Human City
AAT | 2026
Premiere in 2026 March 12,13th 19:00 in Vilnius old theater
Duration 70 min | N-16
THE CITY AS A BODY: SUBCONSCIOUS ARCHITECTURE BETWEEN SOUND, MOVEMENT, AND MEMORY
In this interdisciplinary performance, the city becomes a living organism: its heart beats with electronic sound, its voice with choral vibrations, its skin with light and image. We are creating a high-rise dream where the highs are not high – they are states: anxiety, euphoria, memory, emptiness, burnout, longing. Urban nightmare. Urban paradise.
director, scenographer and author of the play: Artūras Areima
costume designer: Valdemara Jasulaitytė
video artist: Kristijonas Dirsė
music composer: Dominykas Digimas
stage operator: Martynas Ungurys
prop artist: Arina Lykova
social research consultant, anthropologist: Jekaterina Lavrinec
actors: Karolis Maiskis, Monika Poderytė
“The second stage setting consists of video projections by Kristijonas Dirsė, shown in the background throughout the entire performance. Watching them, I thought to myself that it had been a long time since I’d seen such beautiful imagery and such calm camerawork. If my eyes couldn’t find a place to rest within the action on stage, they could always find repose in the city unfolding across the projections—though this time, their aesthetics contrast with the actual content of the images.
The beautifully smoking chimneys of a thermal power plant, aesthetic piles of tires, and the glossy, world-reflecting facades of glass business centers are filmed so exquisitely that it is difficult to perceive the overt criticism directed at them within the play. Most of the images are devoid of people; objects and urban elements are left to exist on their own. Yet, this “man-less” world does not detract from their beauty or the internal elegance captured by the camera.”
The show’s composer, Dominykas Digimas, emphasizes his personal connection to Vilnius: “My relationship with Vilnius has been very close since the day I was born here. I observe and listen to it, no matter how boring it might seem. In that everyday routine, many colors emerge. The city is alive.”
According to the composer, the music is constructed like a city soundscape—from overlapping layers, constantly shifting noises, and rhythms: “There is never just one plane—these are layers overlapping one another. The music accompanies the actors; the actors become the music. The foreground is constantly shifting—it all depends on the observer’s attentiveness.” He compares the creative process to the city itself: “Each element can function independently, but by acting together, they create a new body.”
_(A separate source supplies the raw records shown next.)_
Simulation summary

amorphous InGaZnO4 with 6.9 OH per nm², surface Ga atom (bonded to 4 O, and to Cl of the adsorbate; 1.0 Å below the adsorbate-free surface's top heavy atom) beside the adsorbed product of the step O-H* + TiCl4 → O-TiCl3* + HCl, coverage 0.86 per nm² / r2SCAN+rVV10 (remark: one small patch, and a learned potential made the glass; the surface is metastable, as it has a lower form; the product may have lower forms) / length of the shortest gallium–oxygen bond 1.86 Å / longest Ga–O bond 1.94 Å / Ga(surface)-Cl(adsorbate) bond distance 2.40 Å
rutile GeO2 (P42/mnm), vacancy of Ge, charge -1, spin 1/2, about Cs symmetry, nucleus: Ge with 6 O at 1.77 to 1.96 Å, 3.48 Å from the atom with the most spin, mean of 2 alike / DD-PBE0 on HSE06 geometries (remark: the state is in doubt; the isotropic part lacks core polarization) / isotropic component of the germanium-73 hyperfine tensor -0.61 MHz / ⁷³Ge axial hyperfine parameter b (defined by A∥ = a + 2b) -0.11 MHz
yttrium- and fluorine-doped TiO2 anatase (1 Y in place of titanium and 1 F in place of oxygen in 8 formula units), lowest-energy config. found, stress = 0, SG Cm / r2SCAN+rVV10 (remark: not checked against measurements) / smallest unit-cell parameter 3.776 Å / intermediate lattice parameter 3.820 Å / longest cell parameter 10.030 Å / formula-unit volume 36.17 Å3 / maximum atomic displacement from ideal positions 0.68 Å
pristine Si(001)(2×1), reaction GeH3SiH3(g) → GeH2SiH3* + H* (dissociative adsorption) at the two atoms of one dimer (bare Si and bare Si), computational cell spanning 2.36 nm^2 / transition-state theory on r2SCAN+rVV10 (remark: this method missed its lab check on barriers) / log10 of the rate constant (s⁻¹) for reaction from the adsorbed state at 800 °C 11.2 / log10 of the rate constant (s⁻¹) for reaction from the adsorbed state at 1000 °C 11.4
gas-phase dissociative ionization e⁻ + InH2(NEtMe) → InH(NEtMe) + H⁺ + 2 e⁻ / r2SCAN-D4//ωB97X-D3(BJ) (remark: not checked against measurements) / thermochemical threshold at 0 K 16.50 eV
protolytic elimination of HF from ZrF4 + HCl to form ZrClF3 in the gas phase / transition-state theory with Eckart tunneling on CCSD(T)//ωB97X-D3(BJ) (remark: the same calculation in ωB97M-V missed its lab check on rates; its basis overbinds saddles with such heavy atoms, so the barrier is probably too low) / base-10 logarithm of the limiting high-pressure rate constant k∞ in cm³ molecule⁻¹ s⁻¹ at 100 °C -15.0 / base-10 logarithm of the limiting high-pressure rate constant k∞ in cm³ molecule⁻¹ s⁻¹ at 200 °C -14.5 / base-10 logarithm of the limiting high-pressure rate constant k∞ in cm³ molecule⁻¹ s⁻¹ at 300 °C -14.1 / base-10 logarithm of the limiting high-pressure rate constant k∞ in cm³ molecule⁻¹ s⁻¹ at 400 °C -13.8
HfZrO4 (hafnium zirconium oxide) (Pc), interstitial W diffusion, an ordered alloy, path: the lowest for long-range travel along one line, charge +2 / r²SCAN (remark: a rival form or path lies close; not checked against measurements) / pressure derivative of the migration barrier, dE_m/dP -3.6 Å3 / strain derivative of the migration barrier for biaxial strain in the (001) plane (tensile positive) 211 meV/% / dE_m/dε (uniaxial stress ∥ [100], tensile ε > 0) 5 meV/%
zinc-blende BP (F-43m), Fe on B's site / HSE06 (remark: this method missed its lab check) / most positive stable charge state 1 e / q_min (lowest stable charge state) -1 e
β-Si3N4, Pb_Si center, total magnetic moment 0 μB for q = 0 and 1 μB for q = -1 / r²SCAN (remark: one charge is never the lowest (negative U)) / offset ΔQ of the potential energy curve minima for charge states 0 and -1 1.73 amu^½ Å / peak atomic displacement for the 0/-1 charge-state pair 0.17 Å
H at a Σ = 5 (001) twist boundary in fcc Ir, Γ = 1/0.74 atoms/nm² / r²SCAN (remark: only its sign was checked against measurements) / change in Griffith work of interfacial separation per solute atom (Rice-Wang, negative if embrittling), solute at the energetically preferred site on either fracture surface -1.09 eV / change in work of separation per area, solute in the most favourable surface site on either side of the fracture -0.24 J/m2
gas-phase ion-pair formation e⁻ + AlMe2(CH2SiMe3) → AlMe(CH2SiMe3)⁺ (rearranged) + CH3⁻ + e⁻ / PBE0-D3(BJ)//ωB97X-D3(BJ) (remark: not checked against measurements) / thermochemical threshold at 0 K 9.12 eV
Rh(CO)2 + HCl abstraction channel of the gas-phase H + RhCl(CO)2 reaction / CCSD(T)//ωB97X-D3(BJ) (remark: the same calculation in ωB97M-V missed its lab check on activation energies; the saddle lies below the separated products; part of the path wasn't followed, so the barrier may be higher; its basis overbinds saddles with such heavy atoms, so the barrier is probably too low) / transition-state enthalpy at 298 K (relative to the separated reactants, doublet path) -112.5 kJ/mol
aluminum and fluorine co-doped monoclinic HfO2 (P21/c) with cation-site and anion-site dopant fractions of 6.25% and 3.12% respectively, fully relaxed Hf30Al2O62F2 supercell, one special quasi-random structure / r2SCAN+rVV10 / mean static dielectric constant at fixed strain 17.3 / lowest principal clamped static permittivity ε^S 14.2 / middle principal static relative permittivity at fixed strain 18.2 / largest eigenvalue of the static dielectric tensor at fixed strain 19.4
process e⁻ + Hf(NH2)3 → Hf(NH2)2⁻ + NH2 (DEA, gas phase) / CCSD(T)//ωB97X-D3(BJ) (remark: not checked against measurements) / thermochemical threshold at 0 K 4.07 eV
In2O3 in the amorphous state, O atom (bonded to 3 In at 2.08 to 2.22 Å), quenched, defect-free, sample ID 3 / LAK on r2SCAN geometries (remark: such values missed their lab check; a learned potential made the glass) / ¹⁷O C_Q 5.11 MHz
AlCpCl2 adsorbed on Al/Sc-terminated Al3Sc(111) / rev-vdW-DF2 (remark: some starts fell apart, so it may be short-lived) / r_max(Al–Cl), adsorbate-internal bonds 2.35 Å
vacancy-compensated Ti-doped Al0.67Sc0.33N in the layered hexagonal phase, kept flat, with 6.25% Ti and 2.08% vacancies per cation site, fully relaxed Al28Sc16Ti3N48 supercell, one special quasi-random structure / r²SCAN (remark: not checked against measurements) / energy referenced to the wurtzite polymorph 42.8 meV per formula unit
α-quartz SiO2 (P3221), interstitial H next to interstitial O, charge -1, C1 symmetry, local vibrational mode: the only one, mainly a stretch of O-H / RPBE at r2SCAN's lattice / vibrational frequency in the harmonic approximation 3768 1/cm
amorphous In-Ga-Zn-O (In:Ga:Zn = 3:2:1), In atom (with a share of the trapped electrons; neighbours O at 2.11, 2.12, 2.23 and 2.63 Å; nearest metal In at 2.86 Å; 2.5 Å from the defect) at an O vacancy holding one H (charge -1; as H on metal; the missing O was bonded to 2 In and 1 Zn; nearest metals In at 2.0 Å, Zn at 2.3 Å, In at 2.5 Å, Ga at 2.8 Å and Ga at 3.4 Å) / LAK on r2SCAN geometries (remark: such values missed their lab check, which had only other elements; a learned potential made the glass; it may ionize in a larger cell; metals trap two of the electrons, and in HSE06 such forms are almost never as stable as charge +1) / C_Q(¹¹⁵In) -343 MHz / quadrupolar asymmetry 0.56
inward diffusion of N at the Ta(110) surface, 1.6 N atoms/nm², from its most stable site on the surface to that up to 2.15 Å deep / BEEF-vdW on rescaled rev-vdW-DF2 geometries / ZPE-uncorrected overall barrier 1.45 eV
intermetallic RuAl (Pm-3m), [111] compression with full transverse and shear relaxation / r²SCAN (remark: past the first instability in r2SCAN) / (V − V0)/V0 at 24% strain in compression -12.1 % / (V − V0)/V0 at 26% strain in compression -13.1 % / (V − V0)/V0 at 28% strain in compression -14.3 % / (V − V0)/V0 at 30% strain in compression -15.5 %
Zn-Zr co-doped wurtzite AlN with 16.7% Zn and 16.7% Zr on the cation sites, (0001) film, +3% epitaxial strain, one Al32Zn8Zr8N48 SQS supercell, single-domain state / r2SCAN+rVV10 (remark: not checked against measurements) / e33 2.92 C/m2 / e31 -0.47 C/m2 / e15 -0.12 C/m2 / effective thin-film piezoelectric coefficient e31,f -2.12 C/m2
gas-phase dissociative ionization e⁻ + Ir(allyl)(CO) → Ir(allyl) + CO⁺ + 2 e⁻ / B2GP-PLYP-D3(BJ)//ωB97X-D3(BJ) (remark: not checked against measurements) / thermochemical threshold at 0 K 16.73 eV
a-HfO2 with an OH site density of 6.7 sites/nm², HfCl4 adsorbed on a full inhibitor layer of bis(dimethylamino)dimethylsilane (bound by SiMe2(NMe2)2 + H* → SiC4H12N* + C2H7N; 1.7 per nm²), 1.19 nm² periodic slab, gas held at 10 Pa / transition-state theory on ωB97M-V//r2SCAN+rVV10 (remark: not checked against measurements; one patch of a glass that a learned potential made; with estimated vibrations) / log10 of the equilibrium fractional coverage by the intact molecule at 250 °C, ignoring reactions 0.0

“Out of Artūras’s plays I’ve worked on, ‘Man – City’ is perhaps the least classical in form. Other works had specific characters whose dramas you experienced by identifying with them. Here, everything is much more poetic, the form is freer, there’s more playfulness and room for interpretation—the actors embody states rather than people, reflecting on their relationship with the city. I really liked that during the creative process, we had lectures, live meetings, and discussions with anthropologist Jekaterina Lavrinec. Since my undergraduate studies, I’ve been interested in psychogeography and participated in several experiments based on urban observation. It’s great that the playful and radical ideas of the Situationists are still alive today, and Jekaterina helped us understand and apply them to the play—the lectures and walks through the neighborhoods were a wonderful part of the creative process,” says video artist Kristijonas Dirsė.
“Man – City” is a performance about loneliness in a crowd, a body trapped between walls, a city that forgot why it was built, and a person who forgot where they live. It is an invitation to step inside the city, listen to its “internal organs,” and ask oneself: Am I still living in the city, or is the city already living in me?